## WHAT TO PRODUCE
For the entries below, the expected answer is the line with "One run is the wall time to compute the 12-atom", the line with "At 0 K, r2SCAN finds no imaginary vibration in", and every line between them, exactly as written, and nothing more.

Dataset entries

BeCdSSe (Pmc21)

This crystal was derived from MgCdSSe (Pmc21; itself made from CdSe by substitution) by replacing Mg by Be.

Method
Our DFT code relaxed the cell in r2SCAN, with our DFT code's soft PAW datasets, plane waves to 500 eV, Gaussian smearing of 0.02 eV. That geometry also served for the hybrid HSE06 (VASP). A copy was also relaxed with PBEsol (our DFT code).

Computing times, on virtual CPUs of a shared AMD EPYC server
Method | k-points | One run
r2SCAN (our DFT code) | 7×4×4 | 68 s on 1 CPU
PBEsol (our DFT code) | 7×4×4 | 25 s on 1 CPU
r2SCAN+D3(BJ) (our DFT code) | 7×4×4 | 32 s on 1 CPU
SCAN+rVV10 (VASP) | 7×4×4 | not given
HSE06 (VASP) | 4×2×2 | not given
DD-RSH-CAM (our DFT code) | 4×2×2 | 58 s on 1 CPU
One run is the wall time to compute the 8-atom cell from scratch, at fixed geometry with those k-points, plus any analysis of its bands, orbitals and charges, which differs between methods. One run of DD-RSH-CAM (our DFT code) leaves out the run for its permittivity.

The formation energy's elemental references include the S8 molecule.

Structure
The crystal is orthorhombic (Pmc21). Its primitive cell in POSCAR format:
BeCdSSe
1.0
3.8429 0 0
0 6.8658 0
0 0 6.3145
Be S Se Cd
2 2 2 2
Direct
0.5 0.1441 0.5064
0.5 0.8559 0.0064
0.5 0.1214 0.8422
0.5 0.8786 0.3422
0 0.305 0.4099
0 0.695 0.9099
0 0.3177 0.9932
0 0.6823 0.4932

Be has 2 S at 2.10 to 2.13 and 2 Se at 2.30 Å; Cd has 2 S at 2.53 and 2 Se at 2.63 to 2.64 Å.

Properties
Property | Method and value
Band gap (eV) | r2SCAN gives 2.47, HSE06 gives 2.99, PBEsol gives 1.91
Formation energy (eV/atom) | r2SCAN gives −0.900, PBEsol gives −0.745
Volume per atom (Å³) | r2SCAN gives 20.83, PBEsol gives 20.32
Mean static permittivity | r2SCAN gives 9.1, PBEsol gives 9.5
Bulk modulus (GPa) | PBEsol gives 69
Harmonic-mean electron mass (m_e) | r2SCAN gives 0.218, PBEsol gives 0.192

In r2SCAN the gap is direct; the valence edge is mainly S p and Se p.

Stability
At 0 K, r2SCAN finds no imaginary vibration at the zone centre.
Trigonal BaLa3Al8 from first principles

This crystal was derived from SrLa3Al8 (P3m1) by replacing Sr by Ba.

We optimised the atoms and lattice with plane-wave r2SCAN in our DFT code, keeping the symmetry. For comparison we relaxed it with PBEsol (our DFT code).

Computing times, on virtual CPUs of a shared AMD EPYC server
Method | k-points | One run
r2SCAN (our DFT code) | 7×7×4 | 96 s on 1 CPU
PBEsol (our DFT code) | 7×7×4 | 41 s on 1 CPU
TM (VASP) | 7×7×4 | not given
r2SCAN+SOC (our DFT code) | 7×7×4 | 80 s on 2 CPUs
HSE06 (our DFT code) | 7×7×4 | 88 s on 6 CPUs
HSEsol (our DFT code) | 7×7×4 | 77 s on 6 CPUs
One run is the wall time to compute the 12-atom cell from scratch, at fixed geometry with those k-points, plus any analysis of its bands, orbitals and charges, which differs between methods.

The resistivity is only the part that phonons cause in a perfect, ordered crystal, by the Boltzmann equation with harmonic phonons and no thermal expansion. In tests, half of 74 compounds measured 1.1 to 2 times r2SCAN's value, or 1.2 to 2.1 times PBEsol's, in part from their defects. A quarter measured more, carbides often several times as much, and a few about a third less than was computed. With a mean free path under about 3 nm a real metal's resistivity begins to saturate. That is left out, and may be why PBEsol puts titanium's and vanadium's about 25% high. Vanadium's is 60% high in r2SCAN, which makes its coupling too strong. The mean over directions is the inverse of the mean conductivity, and is near a polycrystal's value.

Property | r2SCAN | PBEsol
Formation energy (eV/atom) | −0.424 | −0.403
Volume per atom (Å³) | 23.22 | 22.52
Resistivity from phonons at 300 K (mean over directions), in μΩ cm | 75.6 | 73.4
Bulk modulus (GPa) | n/a | 64

It has no band gap in r2SCAN, and the states at the Fermi level are mainly Al p and La d. It has none in HSE06 or HSEsol either.

At 0 K, r2SCAN finds no imaginary vibration in a supercell of 96 atoms.

{"space_group": "P3m1 (No. 156)", "abc_angstrom": [5.828, 5.828, 9.476], "angles": [90, 90, 120], "sites": [["Al", "1c", 0.6667, 0.3333, 0.4332], ["Al", "1c", 0.6667, 0.3333, 0.9328], ["Al", "3d", 0.0103, 0.5051, 0.1911], ["Al", "3d", 0.3269, 0.1634, 0.6759], ["Ba", "1a", 0, 0, 0.0011], ["La", "1a", 0, 0, 0.3594], ["La", "1b", 0.3333, 0.6667, 0.506], ["La", "1b", 0.3333, 0.6667, 0.8662]]}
TiNi4Si5 (P4/mmm)

This crystal was built from TiNi4Al5 (P4/mmm) by replacing Al by Si.

We optimised the atoms and lattice with plane-wave PBEsol in VASP, keeping the symmetry. For comparison we relaxed it with the machine-learned potential PET-OMat-S.

Computing times, on virtual CPUs of a shared Intel Xeon server
Method | k-points | One run
PBEsol (VASP) | 11×11×2 | 2.4 min on 1 CPU
mBEEF (VASP) | 11×11×2 | 5.2 min on 2 CPUs
PET-OMat-S | n/a | under 1 s on 1 CPU
One run is the wall time to compute the 10-atom cell from scratch, at fixed geometry with those k-points, plus any analysis of its bands, orbitals and charges, which differs between methods.

A machine-learned potential finds that this structure, once disturbed, distorts and gains at least 46 meV per atom. The properties listed below are for a state with no moment on Ni. The density of states is a broadened average over interpolated bands, and can be 20% or more from the value at the Fermi level itself.

The crystal is tetragonal, P4/mmm (No. 123), with a = 2.661 Å, c = 16.370 Å. Its sites are Si 1d (1/2, 1/2, 1/2), 2h (1/2, 1/2, 0.1175), 2h (1/2, 1/2, 0.3092); Ti 1a (0, 0, 0); Ni 2g (0, 0, 0.2134), 2g (0, 0, 0.4042).

At 0 K, PET-OMat-S finds no imaginary vibration at the zone centre.

Method | Formation energy (eV/atom) | Volume per atom (Å³) | Bulk modulus (GPa) | Density of states at E_F (states/eV per atom)
PBEsol | −0.438 | 11.59 | n/a | 0.38
PET-OMat-S | −0.333 | 11.88 | 161 | n/a

It has no band gap in PBEsol, and the states at the Fermi level are mainly Ni d and Ti d.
Crystal record: YCr2Ga2C (P4/mmm)

This crystal was built from YFe2Ga2C (P4/mmm) by replacing Fe by Cr.

Method
Our DFT code relaxed the cell in r2SCAN, with our DFT code's soft PAW datasets, plane waves to 500 eV, Gaussian smearing of 0.1 eV. That geometry also served for optB88-vdW+SOC (VASP). A copy was also relaxed with the hybrid HSE06 (our DFT code) and PBEsol (our DFT code).

Computing times, on virtual CPUs of a shared AMD EPYC server
Method | k-points | One run
r2SCAN (our DFT code) | 9×9×6 | 72 s on 1 CPU
PBEsol (our DFT code) | 9×9×6 | 45 s on 1 CPU
optB88-vdW+SOC (VASP) | 9×9×6 | not given
rSCAN (VASP) | 9×9×6 | not given
rMS-RPBEl (VASP) | 9×9×6 | not given
HSE06 (our DFT code) | 7×7×5 | 62 s on 4 CPUs
PBEsol+DMFT (w2dynamics) | 12×12×8 | not given
One run is the wall time to compute the 6-atom cell from scratch, at fixed geometry with those k-points, plus any analysis of its bands, orbitals and charges, which differs between methods. DMFT's k-points and times are for primitive cells, which can have fewer atoms, and one run covers its bands and all the iterations of its loop.

r2SCAN tends to overstate a metal's moments. The formation energy's elemental references include diamond-cubic C. HSE06 tends to make a metal's bands too wide and its moments too large, so a GGA is often nearer to measurement. The density of states is a broadened average over interpolated bands, and can be 20% or more from the value at the Fermi level itself. The spins were started parallel, and another order may lie lower.

Structure
The crystal is tetragonal (P4/mmm). Its primitive cell in fractional coordinates:
a, b, c = 3.992, 3.992, 5.587 Å; α, β, γ = 90°, 90°, 90°
C 0 0 0.5
Cr 0 0.5 0.5
Cr 0.5 0 0.5
Ga 0.5 0.5 0.2204
Ga 0.5 0.5 0.7796
Y 0 0 0

Properties
Formation energy (eV/atom): r2SCAN gives −0.400, HSE06 gives −0.265, PBEsol gives −0.374
Spin moment per atom (μB): r2SCAN gives 0.56, HSE06 gives 0.64, PBEsol gives 0.09, optB88-vdW+SOC gives 0.42
Volume per atom (Å³): r2SCAN gives 14.84, HSE06 gives 15.08, PBEsol gives 14.02
Bulk modulus (GPa): HSE06 gives 124, PBEsol gives 158
Density of states at E_F (states/eV per atom): r2SCAN gives 0.27, HSE06 gives 0.25, PBEsol gives 0.66, optB88-vdW+SOC gives 0.66
Shear modulus (GPa): HSE06 gives 96, PBEsol gives 105
Debye temperature from elasticity (K): HSE06 gives 519, PBEsol gives 537

It has no band gap in r2SCAN, and the states at the Fermi level are mainly Cr d and Y d. It has none in HSE06 either. Dynamical mean-field theory (PBEsol+DMFT in w2dynamics; U = 4.5 eV and J = 0.7 eV on Cr d) describes the paramagnet at 600 K. Such results depend on U and J. The paramagnet is a metal whose quasiparticles are damped, so its mass enhancement is rough. It has a mass enhancement of 2.1 and unscreened d moments of up to 0.9 μB.

Stability
At 0 K, r2SCAN finds no imaginary vibration at the zone centre.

## ANSWER FOR THE TASK
One run is the wall time to compute the 12-atom cell from scratch, at fixed geometry with those k-points, plus any analysis of its bands, orbitals and charges, which differs between methods.

The resistivity is only the part that phonons cause in a perfect, ordered crystal, by the Boltzmann equation with harmonic phonons and no thermal expansion. In tests, half of 74 compounds measured 1.1 to 2 times r2SCAN's value, or 1.2 to 2.1 times PBEsol's, in part from their defects. A quarter measured more, carbides often several times as much, and a few about a third less than was computed. With a mean free path under about 3 nm a real metal's resistivity begins to saturate. That is left out, and may be why PBEsol puts titanium's and vanadium's about 25% high. Vanadium's is 60% high in r2SCAN, which makes its coupling too strong. The mean over directions is the inverse of the mean conductivity, and is near a polycrystal's value.

Property | r2SCAN | PBEsol
Formation energy (eV/atom) | −0.424 | −0.403
Volume per atom (Å³) | 23.22 | 22.52
Resistivity from phonons at 300 K (mean over directions), in μΩ cm | 75.6 | 73.4
Bulk modulus (GPa) | n/a | 64

It has no band gap in r2SCAN, and the states at the Fermi level are mainly Al p and La d. It has none in HSE06 or HSEsol either.

At 0 K, r2SCAN finds no imaginary vibration in a supercell of 96 atoms.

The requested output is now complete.